**What this task involves**
According to the email about making system components modular, where is the person who comments inline traveling?

**Text segment**
________
On Mon, Sep 22, 2014 at 2:36 PM, Benjamin Hindman <b...@eecs.berkeley.edu>
wrote:

> Jumping on a tcon/hangout sounds healthy, but given I'm traveling right now
> in Europe and timing is difficult I'm going to comment inline here.
>
>
> - callsites need to be modules aware to use the right factory method to
> > instantiate the modular object
> >
>
> I don't know how else you'd accomplish making certain components of the
> system *modular* unless we changed the way we instantiated the components.
> This one seems fairly self-evident to me, but perhaps there's a trick we
> could play instead? Are you thinking something LD_PRELOAD-esque here? But
> works well with C++?
________
**Extracted information**
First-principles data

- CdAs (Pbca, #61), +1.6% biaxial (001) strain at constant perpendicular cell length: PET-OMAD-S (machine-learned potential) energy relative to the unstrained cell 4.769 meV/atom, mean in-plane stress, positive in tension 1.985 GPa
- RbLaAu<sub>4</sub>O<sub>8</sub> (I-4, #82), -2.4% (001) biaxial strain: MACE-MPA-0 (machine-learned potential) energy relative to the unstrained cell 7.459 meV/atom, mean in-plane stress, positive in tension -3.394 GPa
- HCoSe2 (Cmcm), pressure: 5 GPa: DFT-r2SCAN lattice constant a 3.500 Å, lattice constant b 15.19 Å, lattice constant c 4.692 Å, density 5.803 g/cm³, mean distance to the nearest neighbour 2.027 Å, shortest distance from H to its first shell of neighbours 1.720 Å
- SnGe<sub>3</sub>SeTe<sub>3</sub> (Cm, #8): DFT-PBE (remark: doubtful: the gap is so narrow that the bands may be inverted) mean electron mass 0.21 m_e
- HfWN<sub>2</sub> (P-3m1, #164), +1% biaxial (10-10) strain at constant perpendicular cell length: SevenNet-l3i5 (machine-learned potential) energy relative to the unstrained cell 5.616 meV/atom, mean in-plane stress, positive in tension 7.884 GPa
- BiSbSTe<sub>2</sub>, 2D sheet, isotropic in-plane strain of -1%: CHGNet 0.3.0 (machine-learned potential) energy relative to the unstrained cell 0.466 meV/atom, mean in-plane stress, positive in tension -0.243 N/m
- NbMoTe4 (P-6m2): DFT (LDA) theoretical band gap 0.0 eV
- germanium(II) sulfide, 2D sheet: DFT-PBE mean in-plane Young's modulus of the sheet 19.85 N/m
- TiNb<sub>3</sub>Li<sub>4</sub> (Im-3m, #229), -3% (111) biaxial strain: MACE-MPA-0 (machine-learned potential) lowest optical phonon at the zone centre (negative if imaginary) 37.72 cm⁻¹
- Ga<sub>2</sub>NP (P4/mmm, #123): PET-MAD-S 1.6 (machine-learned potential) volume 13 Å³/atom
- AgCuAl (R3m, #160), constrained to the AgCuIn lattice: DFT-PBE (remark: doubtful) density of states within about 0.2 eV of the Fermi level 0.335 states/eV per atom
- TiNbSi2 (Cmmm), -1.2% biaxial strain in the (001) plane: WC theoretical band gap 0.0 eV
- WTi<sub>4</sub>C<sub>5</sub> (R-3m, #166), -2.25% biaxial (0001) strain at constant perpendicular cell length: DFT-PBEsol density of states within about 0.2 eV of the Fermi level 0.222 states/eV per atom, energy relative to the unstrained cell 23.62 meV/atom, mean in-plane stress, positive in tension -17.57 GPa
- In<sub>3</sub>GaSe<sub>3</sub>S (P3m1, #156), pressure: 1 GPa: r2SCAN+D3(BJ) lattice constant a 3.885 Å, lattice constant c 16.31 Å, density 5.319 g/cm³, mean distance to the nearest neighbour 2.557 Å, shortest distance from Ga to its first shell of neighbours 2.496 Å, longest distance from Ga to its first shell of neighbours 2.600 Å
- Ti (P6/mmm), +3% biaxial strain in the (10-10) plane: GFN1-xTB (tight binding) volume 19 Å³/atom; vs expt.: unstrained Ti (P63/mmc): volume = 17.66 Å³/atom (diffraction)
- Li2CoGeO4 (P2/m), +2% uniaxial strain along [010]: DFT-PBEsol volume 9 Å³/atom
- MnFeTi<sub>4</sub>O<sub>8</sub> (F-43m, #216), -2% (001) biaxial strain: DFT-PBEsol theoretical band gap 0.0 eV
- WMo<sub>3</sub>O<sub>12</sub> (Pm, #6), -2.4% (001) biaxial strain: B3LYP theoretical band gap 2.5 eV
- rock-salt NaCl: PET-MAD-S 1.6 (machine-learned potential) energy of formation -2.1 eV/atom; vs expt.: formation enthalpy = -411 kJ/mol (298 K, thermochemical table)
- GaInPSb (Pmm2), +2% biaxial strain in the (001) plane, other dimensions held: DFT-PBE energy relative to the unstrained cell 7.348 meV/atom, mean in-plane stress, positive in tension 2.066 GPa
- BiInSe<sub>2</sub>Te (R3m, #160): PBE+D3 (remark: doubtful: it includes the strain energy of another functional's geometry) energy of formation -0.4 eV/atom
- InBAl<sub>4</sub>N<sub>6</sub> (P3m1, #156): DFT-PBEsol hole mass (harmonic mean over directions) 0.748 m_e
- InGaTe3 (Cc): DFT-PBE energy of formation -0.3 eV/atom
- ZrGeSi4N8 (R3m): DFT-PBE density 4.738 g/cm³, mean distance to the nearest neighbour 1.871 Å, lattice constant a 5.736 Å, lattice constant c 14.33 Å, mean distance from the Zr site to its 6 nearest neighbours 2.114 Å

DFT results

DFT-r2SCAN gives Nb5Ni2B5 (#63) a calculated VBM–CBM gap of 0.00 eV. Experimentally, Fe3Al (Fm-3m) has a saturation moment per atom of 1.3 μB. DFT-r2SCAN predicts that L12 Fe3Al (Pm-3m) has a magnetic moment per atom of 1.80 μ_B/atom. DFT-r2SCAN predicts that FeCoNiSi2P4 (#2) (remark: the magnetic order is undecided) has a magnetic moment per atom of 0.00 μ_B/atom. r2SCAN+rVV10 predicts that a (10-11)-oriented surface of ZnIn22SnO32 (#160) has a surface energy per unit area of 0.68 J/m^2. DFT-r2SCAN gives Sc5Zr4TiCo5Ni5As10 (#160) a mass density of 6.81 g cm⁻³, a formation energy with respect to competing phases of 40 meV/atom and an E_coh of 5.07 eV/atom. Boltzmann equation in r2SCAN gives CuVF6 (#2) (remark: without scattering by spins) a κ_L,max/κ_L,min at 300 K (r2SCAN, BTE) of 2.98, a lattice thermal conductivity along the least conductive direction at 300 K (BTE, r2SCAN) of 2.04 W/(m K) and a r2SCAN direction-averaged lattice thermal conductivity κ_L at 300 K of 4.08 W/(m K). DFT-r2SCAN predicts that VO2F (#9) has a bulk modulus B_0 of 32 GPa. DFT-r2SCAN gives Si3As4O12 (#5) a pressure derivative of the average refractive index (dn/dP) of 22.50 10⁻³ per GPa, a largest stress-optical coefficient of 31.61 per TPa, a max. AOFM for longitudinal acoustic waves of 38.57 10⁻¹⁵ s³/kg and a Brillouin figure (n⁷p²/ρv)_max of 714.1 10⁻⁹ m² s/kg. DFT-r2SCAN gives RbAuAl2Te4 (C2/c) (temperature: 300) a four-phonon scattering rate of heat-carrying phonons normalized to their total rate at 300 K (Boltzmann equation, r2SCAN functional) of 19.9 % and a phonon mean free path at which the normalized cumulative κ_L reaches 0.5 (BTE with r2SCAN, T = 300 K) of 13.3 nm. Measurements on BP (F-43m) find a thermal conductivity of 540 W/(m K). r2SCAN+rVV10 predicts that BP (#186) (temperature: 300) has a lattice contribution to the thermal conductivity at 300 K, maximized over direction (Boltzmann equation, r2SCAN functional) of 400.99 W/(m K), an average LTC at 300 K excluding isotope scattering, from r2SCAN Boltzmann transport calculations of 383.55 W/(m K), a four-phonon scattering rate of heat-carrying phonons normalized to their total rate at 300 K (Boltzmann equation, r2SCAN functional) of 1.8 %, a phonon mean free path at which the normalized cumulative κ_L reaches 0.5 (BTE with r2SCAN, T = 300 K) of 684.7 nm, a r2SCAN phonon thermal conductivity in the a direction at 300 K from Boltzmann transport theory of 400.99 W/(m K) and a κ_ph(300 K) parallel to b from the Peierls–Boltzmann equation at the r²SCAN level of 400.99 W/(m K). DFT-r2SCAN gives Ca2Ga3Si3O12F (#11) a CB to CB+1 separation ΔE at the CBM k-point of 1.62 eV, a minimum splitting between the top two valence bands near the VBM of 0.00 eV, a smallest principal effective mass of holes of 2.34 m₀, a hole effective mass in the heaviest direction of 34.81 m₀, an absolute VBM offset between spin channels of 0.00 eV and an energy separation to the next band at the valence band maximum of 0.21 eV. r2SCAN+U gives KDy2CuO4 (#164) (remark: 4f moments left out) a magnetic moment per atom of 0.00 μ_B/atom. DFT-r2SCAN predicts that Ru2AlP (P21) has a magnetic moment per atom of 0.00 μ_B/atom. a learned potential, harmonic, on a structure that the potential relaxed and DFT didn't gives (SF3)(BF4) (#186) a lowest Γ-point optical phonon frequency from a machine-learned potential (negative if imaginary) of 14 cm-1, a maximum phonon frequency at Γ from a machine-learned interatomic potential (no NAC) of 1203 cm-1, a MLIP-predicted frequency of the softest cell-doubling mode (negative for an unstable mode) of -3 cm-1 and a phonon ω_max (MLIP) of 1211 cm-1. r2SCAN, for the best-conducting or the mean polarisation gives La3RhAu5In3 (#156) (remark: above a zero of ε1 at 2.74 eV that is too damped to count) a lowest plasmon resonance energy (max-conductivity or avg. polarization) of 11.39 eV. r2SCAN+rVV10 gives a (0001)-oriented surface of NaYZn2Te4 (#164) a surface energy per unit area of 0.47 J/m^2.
________
**Exercise output**
In Europe.